WORK TO COMPLETE »
• 1. Using the document excerpt, decide whether each statement agrees with it. Reply yes or no to each and quote the deciding words exactly.
(a) The meeting where Nahas spoke was open to the public.
(b) Nahas now works for a refugee organisation in the United States.
(c) Adnan addressed the members from a location that was made known.
• 2. Answer these questions from the document excerpt, marking the answers (a), (b) and (c).
(a) What is the name of Nahas's Syrian hometown?
(b) Which two countries organised the closed-door informal meeting?
(c) Of which organization is Jessica Stern the director?

(DOCUMENT EXCERPT Opens)

In the first ever council meeting on LGBT rights of United Nation Security Council, gay men from Iraq and Syria have spoken up about their first hand experience of escape from terror under the Islamic State.

The Islamic State, which has declared a caliphate in the territories of Iraq and Syria, are creating ruckus by targeting gay men in the territory.

One of victims named Subhi Nahas, who now works for a refugee organisation in the United States, shared the experience of the treatment that gay men receive in his Syrian hometown of Idlib. He said gays were often pelted with stones and hurled from rooftops. Not only that, Nahas also said gay men are more than often targeted and eventually killed by ISIS militants.

If the victims did not die from the fall, they were stoned to death, added Nahas.

Nahas thought that his journey was also going to face a similar end. In the closed-door informal meeting of the UN organised by the United States and Chile to draw attention to "brutal attacks" by the militants, he spoke on how terrified he was to leave his home, and how unsafe things were at their end because his father always used to monitor him after he found Nahas was gay.

“I bear a scar on my chin as a token of his rage," added Nahas.

Jessica Stern, director of the International Gay and Lesbian Rights Commission, informed members at the meeting about IS militants’ executions of at least 30 gay men for “sodomy” and the videos or photos that had been uploaded by them to show their merciless killings.

Adnan, another victim of Iraqi origin, spoke to the members from an undisclosed location in the Middle East. He shared the brutality he had to suffer at the hands of Iraqi security forces before IS fighters showed up, and feared his family could have helped the IS militants in revealing his whereabouts.

(DOCUMENT EXCERPT Closes)
(DATA EXCERPT Opens)

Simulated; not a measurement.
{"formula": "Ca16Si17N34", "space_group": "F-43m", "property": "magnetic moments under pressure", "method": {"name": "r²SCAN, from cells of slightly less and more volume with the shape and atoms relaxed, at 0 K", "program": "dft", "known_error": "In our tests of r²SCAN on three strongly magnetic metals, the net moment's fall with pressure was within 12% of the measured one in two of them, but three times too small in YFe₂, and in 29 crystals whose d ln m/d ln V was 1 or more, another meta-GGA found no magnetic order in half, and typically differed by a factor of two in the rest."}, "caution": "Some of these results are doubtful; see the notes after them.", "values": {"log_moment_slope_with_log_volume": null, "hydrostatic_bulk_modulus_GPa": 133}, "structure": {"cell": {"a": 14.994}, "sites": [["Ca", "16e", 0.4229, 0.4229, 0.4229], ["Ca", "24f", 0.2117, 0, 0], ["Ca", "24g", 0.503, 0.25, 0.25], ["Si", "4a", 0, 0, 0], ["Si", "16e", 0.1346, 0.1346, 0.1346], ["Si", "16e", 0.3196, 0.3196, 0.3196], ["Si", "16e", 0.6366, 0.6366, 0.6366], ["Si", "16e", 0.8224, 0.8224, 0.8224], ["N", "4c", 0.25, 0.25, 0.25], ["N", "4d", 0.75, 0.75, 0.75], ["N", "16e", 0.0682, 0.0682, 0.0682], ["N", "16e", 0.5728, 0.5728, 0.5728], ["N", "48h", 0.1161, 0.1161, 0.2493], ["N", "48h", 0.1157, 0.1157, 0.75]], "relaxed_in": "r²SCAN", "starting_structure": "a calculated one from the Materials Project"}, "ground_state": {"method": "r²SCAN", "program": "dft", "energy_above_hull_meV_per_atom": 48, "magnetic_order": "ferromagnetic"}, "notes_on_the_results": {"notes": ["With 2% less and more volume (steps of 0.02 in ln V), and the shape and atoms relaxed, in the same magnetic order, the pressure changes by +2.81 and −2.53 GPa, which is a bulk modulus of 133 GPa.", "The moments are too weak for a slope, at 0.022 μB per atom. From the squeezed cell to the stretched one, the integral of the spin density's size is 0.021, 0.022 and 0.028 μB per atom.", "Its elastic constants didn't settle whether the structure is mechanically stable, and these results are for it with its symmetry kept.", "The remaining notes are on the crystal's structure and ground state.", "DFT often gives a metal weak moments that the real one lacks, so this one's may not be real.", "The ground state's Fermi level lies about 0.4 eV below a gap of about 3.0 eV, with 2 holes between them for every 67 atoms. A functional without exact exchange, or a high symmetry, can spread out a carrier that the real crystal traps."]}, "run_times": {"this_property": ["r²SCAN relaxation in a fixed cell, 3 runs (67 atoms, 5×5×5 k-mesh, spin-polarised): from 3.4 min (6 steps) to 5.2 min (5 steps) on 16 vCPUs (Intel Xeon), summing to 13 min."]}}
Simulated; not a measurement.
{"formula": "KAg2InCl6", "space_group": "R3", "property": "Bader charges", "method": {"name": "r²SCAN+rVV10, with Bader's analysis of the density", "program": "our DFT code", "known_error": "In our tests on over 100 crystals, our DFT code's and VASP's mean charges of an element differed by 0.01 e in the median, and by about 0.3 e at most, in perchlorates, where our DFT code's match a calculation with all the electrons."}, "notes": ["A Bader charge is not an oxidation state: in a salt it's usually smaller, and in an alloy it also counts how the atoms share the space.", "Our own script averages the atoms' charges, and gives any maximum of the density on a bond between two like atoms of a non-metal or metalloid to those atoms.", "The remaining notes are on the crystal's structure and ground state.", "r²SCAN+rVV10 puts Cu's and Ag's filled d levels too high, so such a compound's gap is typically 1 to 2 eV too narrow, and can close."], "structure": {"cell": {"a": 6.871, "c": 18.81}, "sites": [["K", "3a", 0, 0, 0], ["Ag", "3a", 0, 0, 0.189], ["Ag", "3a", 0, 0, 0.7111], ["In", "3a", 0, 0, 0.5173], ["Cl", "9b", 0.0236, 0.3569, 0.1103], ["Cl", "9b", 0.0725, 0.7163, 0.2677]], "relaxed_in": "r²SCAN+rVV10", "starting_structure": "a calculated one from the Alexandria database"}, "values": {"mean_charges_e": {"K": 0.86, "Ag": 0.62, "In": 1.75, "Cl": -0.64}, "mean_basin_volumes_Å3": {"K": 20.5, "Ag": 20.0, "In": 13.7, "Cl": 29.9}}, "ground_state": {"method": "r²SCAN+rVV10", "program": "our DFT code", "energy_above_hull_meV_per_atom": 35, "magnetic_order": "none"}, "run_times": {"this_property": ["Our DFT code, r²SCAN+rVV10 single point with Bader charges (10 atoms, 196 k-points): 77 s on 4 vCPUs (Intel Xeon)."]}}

(DATA EXCERPT Closes)

ANSWERS PROVIDED »
• 1.
(a) No: "closed-door informal meeting"
(b) Yes: "who now works for a refugee organisation in the United States"
(c) No: "from an undisclosed location in the Middle East"

• 2.
(a) Idlib
(b) The United States and Chile
(c) The International Gay and Lesbian Rights Commission